In Judea Pearl's The Book of Why we find the following causal diagram:
where $U_1$ and $U_2$ are unobserved variables.
The diagram is accompanied by a comment that ensures that neither the back door criterion nor the front door criterion are sufficient to figure out the causal effect $P(Y | do(X))$.
However, as I understood the back door criterion, it should be enough to control for $Z$.
The backdoor paths from $X$ to $Y$ are $X\leftarrow Z \leftarrow W \leftarrow U_1 \rightarrow Y$, and $X\leftarrow U_2 \rightarrow W \leftarrow U_1 \rightarrow Y$.
If we block $Z$, then the first path becomes blocked. And the second path is blocked without a need to control variables by the collider at $W$.
So what is going on? Why is my analysis wrong?
Glad to help.
By conditioning on Z, which is a descendant of W, we will be opening the backdoor path $X\leftarrow U_2 \rightarrow W \leftarrow U_1 \rightarrow Y$.
Judea Pearl
ps. Glad this problem made its way to this math-inspired blog; the problems we encounter in graphical modeling and causal inference are indeed intellectually challenging and fun to solve.

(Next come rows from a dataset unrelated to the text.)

Relaxed point defects in GaAl3P4 (P63mc)

Each is one defect in a periodic cell, named by the atoms that it adds and removes. Nearby atoms may have rearranged, and its site needn't be the most stable one. Unless it was free, the lattice is the bulk crystal's, which may come from another functional.

One interstitial Ga atom (Al18Ga7P24, charge +3), loosely relaxed in r2SCAN:
49
Lattice="3.8621 -6.6893 6.35 -7.7241 0 6.35 -3.8621 -6.6893 -6.35" pbc="T T T"
Al -5.789 -7.777 -3.153
Al -1.924 -7.758 -3.161
P -5.789 -7.828 -0.79
P -1.916 -7.773 -0.799
P -3.889 -4.445 -0.798
Al -1.897 -12.255 -0.005
Ga -7.707 -8.915 0.046
Al -3.838 -8.878 -0.007
Ga -0.02 -8.9 0.04
Al -9.668 -5.596 -0.011
Al -5.781 -5.602 -0.015
Al -1.972 -5.557 -0.012
Ga -3.864 -2.25 0.049
Al -0.019 -2.186 -0.005
P -1.919 -12.252 2.359
P -7.717 -8.854 2.403
P -3.865 -8.878 2.37
P -0.025 -8.895 2.4
P -9.682 -5.532 2.352
P -5.782 -5.527 2.365
P -1.923 -5.546 2.367
P -3.833 -2.221 2.41
P 0.015 -2.165 2.357
Ga -3.757 -11.064 3.166
Al -0.011 -11.112 3.188
Al -7.715 -11.03 3.244
Al -5.783 -7.757 3.173
Al -1.937 -7.765 3.177
Al 1.851 -7.799 3.24
Ga -7.741 -4.547 3.164
Al -3.852 -4.443 3.18
Ga -0.091 -4.336 3.166
Al -5.713 -1.125 3.242
P -3.869 -11.226 5.515
P -7.803 -4.391 5.51
P 0.087 -4.406 5.514
P -7.702 -11.125 5.579
P -5.791 -7.784 5.573
P -1.941 -7.801 5.578
P 1.904 -7.787 5.579
P -3.854 -4.482 5.589
P -5.787 -1.139 5.58
Al -5.92 -5.499 6.248
Al -3.873 -9.033 6.252
Al -1.795 -5.518 6.251
Ga -3.861 -6.637 7.591
P -3.864 -8.805 8.693
P -5.756 -5.554 8.704
P -1.953 -5.57 8.705

One interstitial Ga atom (Al18Ga7P24, charge +1), loosely relaxed in r2SCAN:
49
Lattice="3.8621 -6.6893 6.35 -7.7241 0 6.35 -3.8621 -6.6893 -6.35" pbc="T T T"
Al -5.784 -7.761 -3.169
Al -1.937 -7.761 -3.165
P -5.783 -7.804 -0.794
P -1.934 -7.783 -0.791
P -3.873 -4.447 -0.791
Al -1.908 -12.25 -0.005
Ga -7.721 -8.891 0.013
Al -3.854 -8.897 0.011
Ga -0.02 -8.91 0.013
Al -9.662 -5.581 -0.004
Al -5.779 -5.587 0.014
Al -1.957 -5.564 0.015
Ga -3.854 -2.228 0.014
Al -0.008 -2.212 -0.002
P -1.906 -12.227 2.365
P -7.727 -8.853 2.385
P -3.858 -8.888 2.386
P -0.012 -8.887 2.382
P -9.672 -5.545 2.365
P -5.79 -5.545 2.39
P -1.941 -5.53 2.39
P -3.843 -2.19 2.382
P 0.004 -2.181 2.368
Al -7.72 -11.056 3.196
Ga -3.797 -11.105 3.182
Al 0.003 -11.108 3.186
Al -5.789 -7.774 3.175
Al -1.931 -7.765 3.171
Al 1.889 -7.791 3.207
Ga -7.741 -4.49 3.189
Al -3.867 -4.412 3.176
Ga -0.043 -4.382 3.181
Al -5.753 -1.102 3.203
P -3.852 -11.216 5.539
P -7.786 -4.429 5.549
P 0.06 -4.414 5.538
P -7.71 -11.134 5.553
P -5.807 -7.811 5.552
P -1.921 -7.801 5.556
P 1.929 -7.787 5.563
P -3.858 -4.43 5.558
P -5.799 -1.116 5.558
Al -3.864 -9.017 6.285
Al -5.879 -5.518 6.29
Al -1.838 -5.509 6.288
Ga -3.861 -6.675 7.517
P -3.863 -8.923 8.728
P -5.82 -5.52 8.731
P -1.897 -5.518 8.723

One interstitial Ga atom (Al18Ga7P24, charge +2, atomic moments summing to 0.6 μB), loosely relaxed in r2SCAN:
49
Lattice="3.8621 -6.6893 6.35 -7.7241 0 6.35 -3.8621 -6.6893 -6.35" pbc="T T T"
Al -5.783 -7.771 -3.165
Al -1.93 -7.758 -3.166
P -5.783 -7.812 -0.796
P -1.926 -7.777 -0.798
P -3.88 -4.446 -0.796
Al -1.905 -12.252 -0.005
Ga -7.711 -8.899 0.023
Al -3.846 -8.888 -0.001
Ga -0.023 -8.902 0.025
Al -9.665 -5.586 -0.005
Al -5.779 -5.592 -0.001
Al -1.963 -5.56 0.001
Ga -3.861 -2.239 0.029
Al -0.013 -2.204 -0.004
P -1.916 -12.24 2.362
P -7.722 -8.853 2.389
P -3.864 -8.886 2.376
P -0.02 -8.891 2.39
P -9.675 -5.536 2.36
P -5.785 -5.536 2.377
P -1.933 -5.538 2.378
P -3.839 -2.203 2.393
P 0.013 -2.179 2.362
Ga -3.781 -11.086 3.176
Al -0.005 -11.111 3.185
Al -7.717 -11.037 3.224
Al -5.787 -7.766 3.173
Al -1.937 -7.767 3.174
Al 1.866 -7.797 3.227
Ga -7.739 -4.51 3.175
Al -3.86 -4.424 3.178
Ga -0.062 -4.366 3.171
Al -5.731 -1.117 3.227
P -3.861 -11.219 5.529
P -7.79 -4.414 5.53
P 0.07 -4.412 5.525
P -7.707 -11.129 5.569
P -5.801 -7.8 5.562
P -1.931 -7.801 5.567
P 1.917 -7.788 5.573
P -3.855 -4.448 5.571
P -5.795 -1.125 5.571
Al -3.869 -9.02 6.266
Al -5.89 -5.511 6.262
Al -1.825 -5.514 6.265
Ga -3.86 -6.661 7.592
P -3.865 -8.872 8.714
P -5.783 -5.538 8.716
P -1.928 -5.544 8.714

One interstitial Al atom (Al19Ga6P24, charge +3), loosely relaxed in r2SCAN:
49
Lattice="3.8621 -6.6893 6.35 -7.7241 0 6.35 -3.8621 -6.6893 -6.35" pbc="T T T"
Al -5.78 -7.78 -3.154
Al -1.929 -7.755 -3.159
P -5.786 -7.832 -0.788
P -1.911 -7.766 -0.794
P -3.895 -4.44 -0.791
Al -1.89 -12.254 -0.004
Al -3.833 -8.875 -0.003
Ga -0.019 -8.895 0.049
Al -9.674 -5.603 -0.006
Al -5.778 -5.609 -0.004
Al -1.977 -5.553 -0.001
Al -0.023 -2.183 -0.007
Ga -7.709 -8.91 0.055
Ga -3.866 -2.245 0.059
P -1.921 -12.252 2.36
P -3.868 -8.885 2.376
P -0.029 -8.893 2.411
P -7.717 -8.848 2.413
P -9.685 -5.531 2.356
P -5.784 -5.526 2.377
P -1.923 -5.545 2.38
P -3.833 -2.219 2.42
P 0.019 -2.175 2.354
Ga -7.747 -4.517 3.15
Ga -3.774 -11.082 3.161
Al -0.015 -11.113 3.193
Al -7.713 -11.032 3.233
Al -5.779 -7.754 3.183
Al -1.947 -7.766 3.188
Al 1.859 -7.796 3.227
Al -3.853 -4.444 3.192
Ga -0.061 -4.356 3.153
Al -5.723 -1.123 3.229
P -3.869 -11.251 5.511
P -7.818 -4.383 5.502
P 0.103 -4.399 5.506
P -7.697 -11.12 5.574
P -5.769 -7.773 5.598
P -1.962 -7.786 5.605
P 1.9 -7.783 5.57
P -3.854 -4.499 5.615
P -5.79 -1.142 5.57
Al -5.944 -5.479 6.248
Al -3.874 -9.071 6.252
Al -1.769 -5.496 6.253
Al -3.86 -6.649 7.505
P -3.865 -8.801 8.677
P -5.731 -5.561 8.684
P -1.974 -5.575 8.685

One interstitial Al atom (Al19Ga6P24, charge +2, atomic moments summing to 0.5 μB), loosely relaxed in r2SCAN:
49
Lattice="3.8621 -6.6893 6.35 -7.7241 0 6.35 -3.8621 -6.6893 -6.35" pbc="T T T"
Al -5.78 -7.773 -3.162
Al -1.93 -7.754 -3.163
P -5.78 -7.815 -0.791
P -1.925 -7.773 -0.793
P -3.885 -4.443 -0.792
Al -1.898 -12.252 -0.005
Ga -7.71 -8.901 0.027
Al -3.842 -8.887 0.006
Ga -0.021 -8.899 0.026
Al -9.668 -5.591 -0.005
Al -5.778 -5.597 0.007
Al -1.969 -5.557 0.008
Ga -3.865 -2.236 0.034
Al -0.016 -2.199 -0.004
P -1.915 -12.242 2.361
P -3.868 -8.891 2.384
P -0.022 -8.891 2.394
P -7.722 -8.848 2.394
P -9.676 -5.534 2.36
P -5.786 -5.535 2.386
P -1.931 -5.539 2.387
P -3.838 -2.206 2.399
P 0.016 -2.178 2.361
Ga -3.794 -11.103 3.169
Al -0.007 -11.111 3.188
Al -7.717 -11.036 3.216
Al -5.786 -7.764 3.183
Al -1.941 -7.769 3.184
Al 1.869 -7.796 3.22
Ga -7.741 -4.491 3.168
Al -3.858 -4.428 3.19
Ga -0.046 -4.372 3.163
Al -5.734 -1.117 3.221
P -3.861 -11.236 5.524
P -7.804 -4.405 5.526
P 0.086 -4.406 5.52
P -7.703 -11.126 5.563
P -5.787 -7.792 5.58
P -1.946 -7.791 5.586
P 1.914 -7.785 5.567
P -3.855 -4.467 5.592
P -5.795 -1.128 5.566
Al -3.871 -9.043 6.261
Al -5.911 -5.501 6.257
Al -1.803 -5.501 6.26
Al -3.859 -6.659 7.551
P -3.865 -8.853 8.696
P -1.947 -5.554 8.696
P -5.766 -5.547 8.697

Ga in place of one P atom (Al18Ga7P23, charge -2), relaxed in r2SCAN:
48
Lattice="3.8621 -6.6893 6.35 -7.7241 0 6.35 -3.8621 -6.6893 -6.35" pbc="T T T"
Al -5.782 -7.781 -3.204
P -5.793 -7.828 -0.85
P -1.934 -7.801 -0.793
P -3.855 -4.47 -0.849
Ga -7.699 -8.929 0.041
Al -3.876 -8.921 -0.007
Ga -0.006 -8.936 0.018
Al -9.632 -5.589 0
Al -5.79 -5.594 -0.005
Al -1.947 -5.56 0.03
Ga -3.877 -2.264 0.006
Al 0.002 -2.249 0.004
P -1.919 -12.246 2.361
P -7.729 -8.934 2.414
P -3.871 -8.938 2.366
P -0.025 -8.888 2.391
Ga -5.752 -5.576 2.363
P -9.672 -5.54 2.365
P -1.915 -5.537 2.405
P -3.833 -2.185 2.376
P 0.021 -2.2 2.378
Al 0.008 -11.127 3.147
Ga -3.86 -11.137 3.156
Al -9.638 -7.759 3.17
Al -5.796 -7.789 3.195
Al -1.972 -7.779 3.172
Ga -7.659 -4.481 3.18
Al -3.869 -4.426 3.191
Ga 0.018 -4.444 3.163
Al -5.79 -1.122 3.166
P -7.719 -11.172 5.545
P -3.857 -11.171 5.511
P 1.925 -7.821 5.544
P -5.792 -7.855 5.587
P -1.953 -7.824 5.556
P -7.751 -4.466 5.591
P -3.845 -4.454 5.584
P 0.006 -4.473 5.553
P -5.782 -1.137 5.552
Al -5.799 -5.591 6.317
Al 1.933 -5.592 6.344
Al -3.875 -8.967 6.385
Al -1.935 -5.586 6.354
P -5.792 -5.567 8.716
P -1.927 -5.574 8.726
P -3.886 -8.892 8.751
Al -5.801 -7.78 9.509
Al -3.866 -4.463 9.509

P in place of one Al atom (Al35Ga12P49, charge +2), relaxed in r2SCAN:
96
Lattice="0 0 -12.6999 0 -13.3786 0 -11.5862 -6.6893 0" pbc="T T T"
Ga -11.565 -15.62 -12.668
Al -7.682 -15.576 -12.664
Al -9.662 -12.259 -12.691
Al -1.936 -12.256 -12.688
Al -5.79 -12.231 -12.679
Al -3.815 -8.889 -12.662
Al -9.652 -5.62 -12.663
P -5.793 -5.574 -12.689
Al -1.933 -5.624 -12.662
Al -0.026 -2.245 -12.679
Ga -3.91 -15.563 -12.646
Ga -7.786 -8.895 -12.646
P -5.8 -5.571 -10.429
P -11.583 -15.611 -10.302
P -7.723 -15.58 -10.308
P -3.862 -15.586 -10.296
P -9.656 -12.262 -10.32
P -5.792 -12.26 -10.309
P -1.932 -12.261 -10.315
P -7.745 -8.929 -10.297
P -3.841 -8.927 -10.307
P -9.672 -5.586 -10.308
P -1.909 -5.586 -10.307
P -0.002 -2.229 -10.309
Ga -7.779 -17.804 -9.552
Al -5.792 -7.859 -9.563
Al -3.816 -4.436 -9.565
Al -9.67 -14.483 -9.503
Al -5.791 -14.481 -9.492
Al -1.919 -14.484 -9.503
Al -7.727 -11.165 -9.503
Ga -3.86 -11.164 -9.497
Ga -11.57 -11.144 -9.497
Al -0.013 -11.144 -9.502
Al -9.665 -7.811 -9.492
Al -1.917 -7.812 -9.494
P -5.794 -7.793 -7.187
P -7.715 -4.459 -7.177
P -3.869 -4.466 -7.188
P -11.584 -17.84 -7.129
P -9.654 -14.493 -7.13
P -5.793 -14.486 -7.125
P -1.934 -14.491 -7.13
P -7.724 -11.148 -7.13
P -3.862 -11.143 -7.127
P -9.658 -7.805 -7.125
P -1.927 -7.803 -7.127
P -0.005 -4.459 -7.126
Ga -7.721 -8.913 -6.351
Al -3.866 -8.91 -6.353
Al -9.646 -5.57 -6.354
Al -5.794 -5.572 -6.398
Ga -3.865 -2.234 -6.355
Ga -11.583 -15.609 -6.334
Al -7.722 -15.609 -6.35
Al -9.66 -12.26 -6.335
Al -5.79 -12.253 -6.334
Al -1.934 -12.259 -6.333
Al -1.937 -5.571 -6.348
Al -0.006 -2.231 -6.336
P -11.583 -15.611 -3.959
P -7.722 -15.616 -3.957
P -9.657 -12.261 -3.954
P -5.79 -12.257 -3.957
P -1.932 -12.262 -3.953
P -7.715 -8.913 -3.96
P -3.869 -8.908 -3.962
P -9.645 -5.571 -3.961
P -5.793 -5.575 -4.014
P -1.942 -5.567 -3.955
P -3.863 -2.238 -3.963
P -0.003 -2.228 -3.959
Al -11.582 -17.836 -3.168
Al -9.659 -14.497 -3.169
Al -5.787 -14.491 -3.186
Al -7.722 -11.144 -3.169
Ga -3.862 -11.144 -3.164
Al -9.652 -7.809 -3.185
Al -5.796 -7.778 -3.206
Al -1.924 -7.807 -3.184
Ga -7.697 -4.476 -3.212
Al -3.889 -4.469 -3.207
Ga -0.003 -4.458 -3.164
Al -1.936 -1.12 -3.17
P -11.55 -17.85 -0.787
P -9.631 -14.517 -0.788
P -5.794 -14.462 -0.804
P -7.717 -11.113 -0.787
P -3.871 -11.107 -0.784
P -9.683 -7.814 -0.802
P -1.903 -7.817 -0.802
P -7.611 -4.518 -0.751
P -0.041 -4.471 -0.785
P -1.959 -1.135 -0.787
P -5.804 -7.685 -0.75
P -3.975 -4.51 -0.75

P in place of one Ga atom (Al36Ga11P49, charge +2), relaxed in r2SCAN:
96
Lattice="0 0 -12.6999 0 -13.3786 0 -11.5862 -6.6893 0" pbc="T T T"
Al -7.72 -15.658 -12.661
Ga -3.862 -15.605 -12.677
Al -5.81 -12.274 -12.679
Al -9.699 -12.222 -12.661
Al -1.986 -12.241 -12.661
Al -3.866 -8.969 -12.661
Ga -7.725 -8.915 -12.674
P 0.001 -8.919 -12.69
Al -5.776 -5.585 -12.679
Al -9.602 -5.549 -12.66
Al -1.887 -5.533 -12.661
Al 0.001 -2.204 -12.679
P 0.001 -8.918 -10.432
P -7.705 -15.617 -10.306
P -5.792 -12.263 -10.308
P -1.954 -12.271 -10.305
P -9.656 -12.237 -10.306
P -11.585 -8.916 -10.309
P -7.723 -8.918 -10.305
P -3.878 -8.927 -10.306
P -9.633 -5.583 -10.305
P -5.793 -5.573 -10.309
P -1.928 -5.549 -10.306
P -3.861 -2.229 -10.308
Al -9.61 -14.465 -9.561
Al 0.001 -11.203 -9.561
Al -1.973 -7.776 -9.559
Al -5.776 -14.488 -9.502
Ga -3.873 -11.153 -9.482
Ga -11.584 -11.136 -9.481
Al -7.71 -11.14 -9.501
Al -9.651 -7.819 -9.501
Al -5.806 -7.798 -9.502
Ga -7.712 -4.465 -9.482
Al -3.874 -4.45 -9.503
Al -1.933 -1.13 -9.503
P -9.663 -14.497 -7.184
P -0.001 -11.14 -7.184
P -1.92 -7.805 -7.183
P -7.722 -17.835 -7.118
P -5.794 -14.494 -7.129
P -1.932 -14.488 -7.13
P -7.725 -11.149 -7.128
P -3.863 -11.148 -7.118
P -9.653 -7.8 -7.129
P -5.791 -7.804 -7.129
P -3.859 -4.46 -7.13
P -0.001 -4.453 -7.118
Al -9.658 -18.944 -6.352
Al -9.66 -12.266 -6.353
Al -3.855 -8.915 -6.353
Ga 0 -8.917 -6.394
Al -7.731 -15.604 -6.348
Ga -3.862 -15.606 -6.329
Al -5.795 -12.264 -6.337
Al -1.929 -12.256 -6.348
Ga -7.724 -8.917 -6.329
Al -5.791 -5.573 -6.338
Al -1.927 -5.576 -6.348
Al 0 -2.221 -6.337
P -9.661 -18.946 -3.961
P -11.585 -15.609 -4.011
P -7.735 -15.598 -3.956
P -9.656 -12.269 -3.962
P -5.794 -12.263 -3.96
P -1.923 -12.255 -3.957
P -11.584 -8.913 -3.961
P -7.722 -8.918 -3.951
P -3.851 -8.909 -3.961
P -5.792 -5.574 -3.961
P -1.929 -5.584 -3.957
P -3.861 -2.229 -3.951
Al -11.584 -17.81 -3.21
Al -9.683 -14.504 -3.211
Al -5.792 -14.493 -3.169
Ga -11.585 -11.145 -3.181
Al -7.723 -11.15 -3.168
Ga -3.864 -11.148 -3.181
Al -9.653 -7.803 -3.167
Al -5.792 -7.804 -3.168
Al -1.902 -7.82 -3.21
Ga -7.721 -4.46 -3.181
Al -3.862 -4.461 -3.17
Al -1.93 -1.114 -3.169
P -9.767 -14.549 -0.753
P -5.826 -14.504 -0.789
P -1.923 -14.46 -0.788
P -7.745 -11.17 -0.787
P -3.886 -11.159 -0.802
P -0.001 -11.029 -0.752
P -1.816 -7.862 -0.751
P -9.662 -7.769 -0.787
P -5.76 -7.815 -0.788
P -7.7 -4.468 -0.801
P -3.839 -4.482 -0.789
P 0 -4.429 -0.802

The answer to this puzzle was posted yesterday on Twitter.
It is amazing that a graph with just 6 nodes can captivate and resist the best minds in the country, when the solution requires just 7 lines.
I hope you enjoy the game of causal inference. Judea Pearl @yudapearl
EDIT BY OP: Here I copy the solution to the puzzle that was shared on twitter.
\begin{align*} P(y|do(x)) &= P(y|do(x),do(z),do(w))\\ &=P(y|x,do(z),do(w))\\ &=P(y|x, do(z))\\ &=\sum_w P(y|x,do(z),w)\,P(w|x,do(z))\\ &=\sum_w P(y|x,do(z),w)\,P(x|do(z), w)\,P(w|do(z))/P(x|do(z))\\ &=\sum_w P(y|x, z, w)\,P(x|z,w)\,P(w) \sum_w P(x|w,do(z))\,P(w|do(z))\\ &=\sum_w P(y|x,z,w)\,P(x|z,w)\,P(w) \sum_w P(x|w,z)\,P(w). \end{align*}